Microsoft foolishness: Windows 'update' program runs itself 288 times a day


March 7, 1999

By Al Fasoldt
Copyright ©1999, The Syracuse Newspapers

   If you run a computer network, Microsoft has an unpleasant surprise for you. The company is giving away a program that forces every Windows 98 PC on which it is installed to connect to a Microsoft Internet site 288 times a day.
   I know this sounds crazy. Stay with me.
   Microsoft calls this program the Critical Update Notification tool. When it is installed on a PC that has a network connection to the Internet, this program automatically connects to a Microsoft update site every five minutes. This occurs 24 hours a day, seven days a week.
   On a small network with only a few users this would represent nothing more than mindless overkill. After all, no one needs to check for bug fixes every five minutes.
   But on a network with hundreds or even thousands of PCs, the idea that each of these PCs would connect to a site every five minutes, 288 times a day, seems outrageous. It's a senseless waste of network capacity.
   The program is designed for Windows 98. As far as I know, it won't work under Windows 95 or Windows NT.
   Anyone at the helm of a Windows 98 PC can install the Critical Update Notification tool. Users simply click inside a box and then click a "Download" button. In most cases, the rest is automatic.
   Most users who saw Microsoft's description of the update system probably would not hesitate to install it. Microsoft tells visitors to its Web site that the update program will notify them as quickly as possible of bug fixes (or "updates," as Microsoft often calls bug fixes). Nowhere in that explanation does Microsoft say that the program will connect to its Internet update site 288 times a day.

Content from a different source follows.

DFT results

C$_6$H$_8$ClNO$_3$ in P2$_1$/c, monoclinic by r2SCAN+rVV10 → mean atoms-in-molecules (AIM) basin volume for C 9.5 Å³, mean atoms-in-molecules (AIM) basin volume for H 4.0 Å³, mean atoms-in-molecules (AIM) basin volume for O 18.0 Å³, mean atoms-in-molecules (AIM) basin volume for N 12.8 Å³, mean atoms-in-molecules (AIM) basin volume for Cl 34.1 Å³
Mg15In in P-6m2 by r²SCAN → mean atoms-in-molecules (AIM) basin volume for Mg 16.0 Å³, mean atoms-in-molecules (AIM) basin volume for In 52.6 Å³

DFT results

tetragonal Y5Ga2Al [No. 140]; r2SCAN meta-GGA; shear modulus 38.5 GPa; modulus of elasticity 95.4 GPa; transverse contraction ratio 0.24; density ρ 4.80 g/cm3; bulk modulus B 60.5 GPa; universal anisotropy index A^U 0.46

   The update program hides itself away after it is installed. It will not show up in the Windows 98 Startup folder (inside the Start Menu), nor will it appear in the Registry's "RUN" key. It's also out of the grasp of Microsoft's system configuration utility, which can be run from the Tools menu of the System Information program. (It's in the "System Tools" part of the Start Menu.)
   But you'll see it listed if you look in the program scheduler that comes with Windows 98. Double click the scheduler's icon in the System Tray (at the right of the Taskbar), then double-click the entry for the Critical Update Notification tool. You can then disable the schedule or you can change it from once every five minutes to something more reasonable, such as once a week.

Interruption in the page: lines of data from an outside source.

First-principles data

formula  space group  method  remark  result
TeAsI  #186  LDA  -  directionally averaged hole effective mass (harmonic mean) 0.555 m₀; Hill-averaged shear modulus GH 17.75 GPa; isotropic Young's modulus in the Voigt–Reuss–Hill (VRH) scheme 44.41 GPa; elastic stiffness coefficient c11 68.45 GPa; elastic stiffness coefficient c12 22.70 GPa
Zn2GeSiP4  #82  AK13  -  directionally averaged hole effective mass (harmonic mean) 0.385 m₀
MgTlO6I  P312  r2SCAN  doubtful  directionally averaged hole effective mass (harmonic mean) 3.634 m₀
BeHgS2  #115  LDA  -  directionally averaged hole effective mass (harmonic mean) 0.299 m₀; Hill-averaged shear modulus GH 32.15 GPa; isotropic Young's modulus in the Voigt–Reuss–Hill (VRH) scheme 85.28 GPa; elastic stiffness coefficient c11 124.5 GPa; elastic stiffness coefficient c12 42.88 GPa
Na2MgHfTe4  #10  SCAN+rVV10  -  directionally averaged hole effective mass (harmonic mean) 0.295 m₀
Ac2Lu2TeS5  Amm2  r2SCAN+D3(BJ)-ATM  -  directionally averaged hole effective mass (harmonic mean) 0.620 m₀; energy of mixing ΔE_mix (reference states: AcLuS3 and AcLuTe3, both in space group Cmcm) 60.93 meV per atom
KNa2Au3C6  #12  r2SCAN  -  directionally averaged hole effective mass (harmonic mean) 0.756 m₀; maximum zone-centre vibrational frequency of the computational cell 2031 cm-1; energy of mixing ΔE_mix (reference states: NaAuC2 and KAuC2, both in space group P4/mmm) 17.39 meV per atom
Cs2ThCl4IBr  #8  SCAN+rVV10  doubtful  directionally averaged hole effective mass (harmonic mean) 4.806 m₀
ScGaAlN3  I4mm  SCAN  -  directionally averaged hole effective mass (harmonic mean) 0.357 m₀
CuAsO4  I-4  mTASK  -  directionally averaged hole effective mass (harmonic mean) 2.513 m₀
La3YSe6  #156  r2SCAN  -  directionally averaged hole effective mass (harmonic mean) 0.409 m₀
ScInN2  #59  PBEsol  -  directionally averaged hole effective mass (harmonic mean) 0.573 m₀; Hill-averaged shear modulus GH 114.2 GPa; isotropic Young's modulus in the Voigt–Reuss–Hill (VRH) scheme 286.3 GPa; Voigt-Reuss-Hill Poisson ratio ν_VRH 0.254; longitudinal sound speed in the polycrystalline material 7.267 km/s
CdGa4P4Se  #160  TASK  -  directionally averaged hole effective mass (harmonic mean) 0.280 m₀
BaSF6  #5  PBEsol  doubtful  directionally averaged hole effective mass (harmonic mean) 4.345 m₀
CaHgSe2  #166  PBEsol+D3(BJ)  -  directionally averaged hole effective mass (harmonic mean) 0.339 m₀
CaAsO2Cl  P21/m  PBEsol+D3(BJ)  -  directionally averaged hole effective mass (harmonic mean) 1.220 m₀
AlGa3O4  C2  LDA  doubtful  directionally averaged hole effective mass (harmonic mean) 0.718 m₀
KY2F7  #65  r2SCAN+D3(BJ)-ATM  doubtful  directionally averaged hole effective mass (harmonic mean) 1.966 m₀
Al4B2N4AsP  #8  r2SCAN  -  directionally averaged hole effective mass (harmonic mean) 0.403 m₀
Li2SnSSe2  #44  LDA  -  directionally averaged hole effective mass (harmonic mean) 0.919 m₀
Ga2AlP2As  Cm  LDA  -  directionally averaged hole effective mass (harmonic mean) 0.214 m₀; Hill-averaged shear modulus GH 48.23 GPa; isotropic Young's modulus in the Voigt–Reuss–Hill (VRH) scheme 122.0 GPa; Voigt-Reuss-Hill Poisson ratio ν_VRH 0.264; Vickers hardness HV from an empirical formula 7.283 GPa
Mg3HgS3Se  #8  PBEsol  -  directionally averaged hole effective mass (harmonic mean) 0.595 m₀; Hill-averaged shear modulus GH 16.07 GPa; isotropic Young's modulus in the Voigt–Reuss–Hill (VRH) scheme 43.95 GPa; Voigt-Reuss-Hill Poisson ratio ν_VRH 0.367; longitudinal sound speed in the polycrystalline material 4.448 km/s
KRb3Pd2O4  Cm  PBEsol  doubtful  directionally averaged hole effective mass (harmonic mean) 1.705 m₀
Mg2Sn2PAs3  #5  HSE06  -  directionally averaged hole effective mass (harmonic mean) 0.229 m₀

   The release of this program seems to signal a disturbing shift at Microsoft. I doubt that the company would have come up with such a program a year or two ago, when Microsoft's own engineers surely would have found the notion of checking across the Internet for bug fixes every five minutes preposterous.
   But Microsoft's recent troubles -- a U.S. lawsuit over the company's monopoly in PC operating systems and further delays in the scheduled release of Windows 2000, to name just two -- seem to have cast it adrift, with no one firmly in charge of some of its operations. It's unthinkable that a properly managed Windows-update operation would permit such a runaway program to be distributed on the Web.
   Even more disturbing is the vision of Microsoft as the purveyor of foolishness. Already, the cloying "Easter eggs" that Microsoft hides away in its software -- surprise messages, sounds or images that show off the skill of the programmers but have no usefulness otherwise -- are forcing many users to question the seriousness of Microsoft's management.
   A company whose engineers can spend dozens or even hundreds of hours placing nonsensical "Easter eggs" in various programs would seem to have no excuse for releasing Windows with any bugs at all. Microsoft's priorities are upside down if "Easter egg" frills and other non-essential features are more important than getting the basic software to work right.
   Adding the run-amok update program to its Web site was a dumb move, and it makes Microsoft look stupid. There's a sobriety test that requires nothing more than walking a straight line. We need one for Microsoft. Can it demonstrate that it takes its own software seriously? Only Microsoft has the answer.